HARGRAVE ET AL., APPELLANTS



Appeals from judgments of Court of Oyer and Terminer of Montgomery County, April T., 1966, Nos. 691 to 694, inclusive (No. 30 April T., 1966), in case of Commonwealth of Pennsylvania v. Leon D. Hargrave et al.

COUNSEL

Gerald L. Bowen, with him Eagen and Bowen, for appellants.

Richard A. Devlin, Assistant District Attorney, with him Henry T. Crocker, Assistant District Attorney, and Richard S. Lowe, District Attorney, for Commonwealth, appellee.

Watkins, Montgomery, Jacobs, Hoffman, and Spaulding, JJ. (Ervin, P. J., and Wright, J., absent). Opinion by Jacobs, J. Watkins and Montgomery, JJ., dissent and would affirm the lower court.

Author: Jacobs

[ 212 Pa. Super. Page 169]

The defendants, Leon D. Hargrave and James Kermit Hill, appeal from judgments of sentence imposed upon each after a jury convicted them of burglary, conspiracy to commit burglary, loitering and prowling at night time and possession of burglary tools.
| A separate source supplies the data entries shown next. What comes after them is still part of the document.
1. cubic ordered In₀.₇₅Al₀.₂₅As (space group P4̄3m, #215), substitutional C impurity at the As site, an ordered alloy, with the pure elements as reservoirs: r2SCAN+rVV10 with HSE06 band edges (remark: not checked against measurements) midgap formation energy 2.97 eV, most stable charge state with the Fermi level at midgap -1 e
2. monoclinic ordered Hf₀.₅Zr₀.₅O₂ (space group P2₁, #4), substitutional As impurity at the Hf site, an ordered alloy, with the pure elements as reservoirs: r2SCAN with HSE06 band edges (remark: not checked against measurements) midgap formation energy 8.43 eV, most stable charge state with the Fermi level at midgap -1 e
3. cubic aluminum phosphide, interstitial O atom, with the pure elements as reservoirs: HSE06 (remark: a lower state may be missing; not checked against measurements) midgap formation energy -1.78 eV, most stable charge state with the Fermi level at midgap 0.00 e, ΔE_f(q = 0) with the Fermi energy at the VBM -1.78 eV, ΔE_f(q = -2) with the Fermi energy at the VBM 1.68 eV
4. FeSi-type ruthenium monosilicide (space group P2₁3, #198), substitutional P impurity at the Si site, with the pure elements as reservoirs: rev-vdW-DF2 with HSE06 band edges (remark: an unsure finite-size correction; not checked against measurements) midgap formation energy 0.40 eV, most stable charge state with the Fermi level at midgap 1 e
5. cubic yttrium oxide (space group Ia3̄, #206), substitutional Ti impurity at the Y site, on the 8a site with 6 O neighbours at a mean 2.28 Å, with the pure elements as reservoirs: rev-vdW-DF2 with HSE06 band edges (remark: not checked against measurements) midgap formation energy 1.39 eV, most stable charge state with the Fermi level at midgap 1 e
6. m-zirconia, substitutional Sn impurity at the Zr site, with the pure elements as reservoirs: HSE06 (remark: a hybrid suits this metal reservoir poorly; not checked against measurements) midgap formation energy 6.34 eV, most stable charge state with the Fermi level at midgap 0.00 e, ΔE_f(q = 0) with the Fermi energy at the VBM 6.34 eV, ΔE_f(q = -2) with the Fermi energy at the VBM 15.12 eV
7. zinc-blende Ge₀.₅Si₀.₅, substitutional Li impurity at the Ge site, with the pure elements as reservoirs: HSE06 (remark: not converged with the cell's size; not checked against measurements) midgap formation energy 3.11 eV, most stable charge state with the Fermi level at midgap -1 e, ΔE_f(q = -1) with the Fermi energy at the VBM 3.66 eV
8. zinc selenide, substitutional Sb impurity at the Se site, with the pure elements as reservoirs: rev-vdW-DF2 with HSE06 band edges (remark: not checked against measurements) midgap formation energy 2.55 eV, most stable charge state with the Fermi level at midgap -1 e
9. rhombohedral barium titanate (space group R3m, #160), interstitial B atom, with the pure elements as reservoirs: rev-vdW-DF2 with HSE06 band edges (remark: a lower state may be missing; not checked against measurements) midgap formation energy -1.35 eV, most stable charge state with the Fermi level at midgap 3 e
10. rhombohedral Sb2Te3 (space group R-3m), Si on Sb's site, with the pure elements as reservoirs: rev-vdW-DF2 with HSE06 band edges (remark: an unsure finite-size correction; not checked against measurements) midgap formation energy 0.46 eV, most stable charge state with the Fermi level at midgap -1 e
11. orthorhombic GeAsSe (space group Pnna, #52), interstitial C atom, in the growth that favours it most, with chemical potentials relative to the elements of 0 eV for C: r2SCAN+rVV10 with HSE06 band edges (remark: a lower state may be missing; not checked against measurements) midgap formation energy 3.27 eV
12. aluminum nitride, substitutional Si impurity at the N site, with the pure elements as reservoirs: HSE06 (remark: not checked against measurements) midgap formation energy 8.94 eV, most stable charge state with the Fermi level at midgap 0.00 e, ΔE_f(q = +2) with the Fermi energy at the VBM 4.93 eV, ΔE_f(q = +1) with the Fermi energy at the VBM 6.68 eV, ΔE_f(q = 0) with the Fermi energy at the VBM 8.94 eV, ΔE_f(q = -1) with the Fermi energy at the VBM 11.84 eV
13. rhombohedral ordered PbZr₀.₅Ti₀.₅O₃ (space group R3m, #160), substitutional Mo impurity at the Pb site, on the 3a site with 9 O neighbours at a mean 2.77 Å, with the pure elements as reservoirs: HSE06 (remark: a lower state may be missing; a hybrid suits this metal reservoir poorly; not checked against measurements) midgap formation energy 0.13 eV, most stable charge state with the Fermi level at midgap 3 e, ΔE_f(q = +4) with the Fermi energy at the VBM -7.47 eV, ΔE_f(q = +3) with the Fermi energy at the VBM -5.76 eV, ΔE_f(q = +1) with the Fermi energy at the VBM -1.21 eV, ΔE_f(q = -1) with the Fermi energy at the VBM 4.69 eV
14. gallium phosphide, substitutional Mg impurity at the Ga site, with the pure elements as reservoirs: rev-vdW-DF2 with HSE06 band edges (remark: not checked against measurements) midgap formation energy 0.00 eV, most stable charge state with the Fermi level at midgap -1 e
15. c-indium oxide, substitutional Nb impurity at the In site, on the 24d site with 6 O neighbours at a mean 2.19 Å, with the pure elements as reservoirs: r2SCAN with HSE06 band edges (remark: not checked against measurements) midgap formation energy -5.64 eV, most stable charge state with the Fermi level at midgap 2 e
16. rhombohedral lithium niobate (space group R3c, #161), interstitial Mo atom, with the pure elements as reservoirs: HSE06 (remark: a lower state may be missing; an unsure finite-size correction; the guest may have taken a host atom's site; a hybrid suits this metal reservoir poorly; not checked against measurements) midgap formation energy -2.25 eV, most stable charge state with the Fermi level at midgap 6 e, ΔE_f(q = +6) with the Fermi energy at the VBM -17.94 eV
17. 2H-MoS2 (space group P63/mmc), La on Mo's site, with the pure elements as reservoirs: r2SCAN+rVV10 with HSE06 band edges (remark: not converged with the cell's size; not checked against measurements) midgap formation energy 2.00 eV, most stable charge state with the Fermi level at midgap -2 e
18. 2H-WSe2 (space group P63/mmc), interstitial As, with the pure elements as reservoirs: rev-vdW-DF2 with HSE06 band edges (remark: a lower state may be missing; not checked against measurements) midgap formation energy 3.87 eV, most stable charge state with the Fermi level at midgap -1 e
19. AlSb (space group F-43m), In on Al's site, with the pure elements as reservoirs: rev-vdW-DF2 with HSE06 band edges (remark: not checked against measurements) midgap formation energy 0.35 eV, most stable charge state with the Fermi level at midgap 0.00 e
20. germanium, interstitial K atom, with the pure elements as reservoirs: rev-vdW-DF2 with HSE06 band edges (remark: an unsure finite-size correction; a lower state may be missing; not checked against measurements) midgap formation energy 2.88 eV, most stable charge state with the Fermi level at midgap 1 e
21. monoclinic ordered In₀.₁₂₅Al₀.₈₇₅N (space group Cm, #8), interstitial Ag atom, an ordered alloy, with the pure elements as reservoirs: r2SCAN with HSE06 band edges (remark: a lower state may be missing; not checked against measurements) midgap formation energy 5.94 eV, most stable charge state with the Fermi level at midgap 1 e
22. tausonite (strontium titanate), substitutional Ta impurity at the Sr site, with the pure elements as reservoirs: r2SCAN with HSE06 band edges (remark: not checked against measurements) midgap formation energy -0.53 eV, most stable charge state with the Fermi level at midgap 3 e
23. LiNbO3-type lithium tantalate, substitutional Cu impurity at the Li site, with the pure elements as reservoirs: r2SCAN with HSE06 band edges (remark: not checked against measurements) midgap formation energy 3.34 eV, most stable charge state with the Fermi level at midgap 1 e
24. beta-molybdenum disilicide (space group P6₂22, #180), substitutional Cl impurity at the Si site, with the pure elements as reservoirs: rev-vdW-DF2 with HSE06 band edges (remark: an unsure finite-size correction; not checked against measurements) midgap formation energy 3.68 eV, most stable charge state with the Fermi level at midgap -3 e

About 2:00 a.m., on March 28, 1966, an officer of the Lower Moreland Township Police Department, Montgomery County was on routine patrol when he observed a sedan bearing Maryland license plates proceeding in a westerly direction on Welsh Road in the township. A few minutes later he saw the same vehicle as it came east on Welsh Road. The officer drove into an open field and extinguished his lights. As he watched, the car proceeded in a westerly direction again on the same road, each time passing the Bethayres Valley Apartments. The vehicle then turned around, proceeded east, pulled into an entrance of the apartments and stopped on a parking lot in front of one of the buildings. As the officer proceeded toward this parking lot he observed the driver of the vehicle, Hargrave, get out, walk to the back of the car and look up and down Welsh Road while the passenger, Hill, got out and walked up to the entrance of the apartment building vestibule and went inside. The officer then drove his vehicle to the rear of the defendants' automobile and defendant Hill, who had entered the apartment house lobby, immediately came out. He had spent about fifteen seconds in the building.
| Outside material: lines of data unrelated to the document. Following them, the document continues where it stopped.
r2SCAN predicts that spinel CdIn2O4 has a mean atomic volume of 14.0 A^3/atom. Experimentally, it has a volume of 13.75 Å³/atom (diffraction).
PET-OMat-S (machine-learned potential) predicts that rock-salt YS [Fm-3m] has a mean atomic volume of 21.1 A^3/atom. Experimentally, it has a volume of 20.65 Å³/atom (diffraction).
PET-MAD-S 1.6+D3(BJ) (machine-learned potential) gives In4P3As [I2_12_12_1] a mean atomic volume of 26.0 A^3/atom.
PET-MAD-S 1.6 (machine-learned potential) predicts that GeSiO4 [Pmn2_1] has a mean atomic volume of 8.5 A^3/atom.
r2SCAN gives HfZr3Si3Ge [Pm] a mean atomic volume of 17.8 A^3/atom.
PBEsol predicts that zinc-blende MgSe [F-43m] has a mean atomic volume of 26.2 A^3/atom.
LDA predicts that Ti2Ag [I4/mmm] has a mean atomic volume of 16.0 A^3/atom.
PET-OMat-S (machine-learned potential) predicts that face-centered cubic K has a mean atomic volume of 73.6 A^3/atom. Experiment gives K (Im-3m) a volume of 72.23 Å³/atom (78 K, diffraction).
PBE gives Ti4Mn2BeOs [P4/mmm] a mean atomic volume of 13.6 A^3/atom.
MACE-MPA-0 (machine-learned potential) predicts that Al2BN3 [Cmc2_1] has a mean atomic volume of 8.8 A^3/atom.
PBE predicts that Ti4TaMo2Al9 [Pmmm] has a mean atomic volume of 15.9 A^3/atom.
LDA gives AgNO2 [Imm2] a mean atomic volume of 11.9 A^3/atom. Experiment gives AgNO2 (Imm2) a volume of 14.10 Å³/atom (diffraction).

The officer examined the defendants' operator's permits and shined his flashlight into the back window of the defendants' vehicle, where he observed a 36 inch pick-axe handle and a lug wrench on the floor. Moving toward the front of the vehicle, where the passenger's door was standing open, the officer shined the flashlight into the car. He observed two 25 cents money

[ 212 Pa. Super. Page 170]

    wrappers lying on the floor and a blue bag protruding from under the front seat. He reached down and pulled it forward, observing that the bag was full of loose coins.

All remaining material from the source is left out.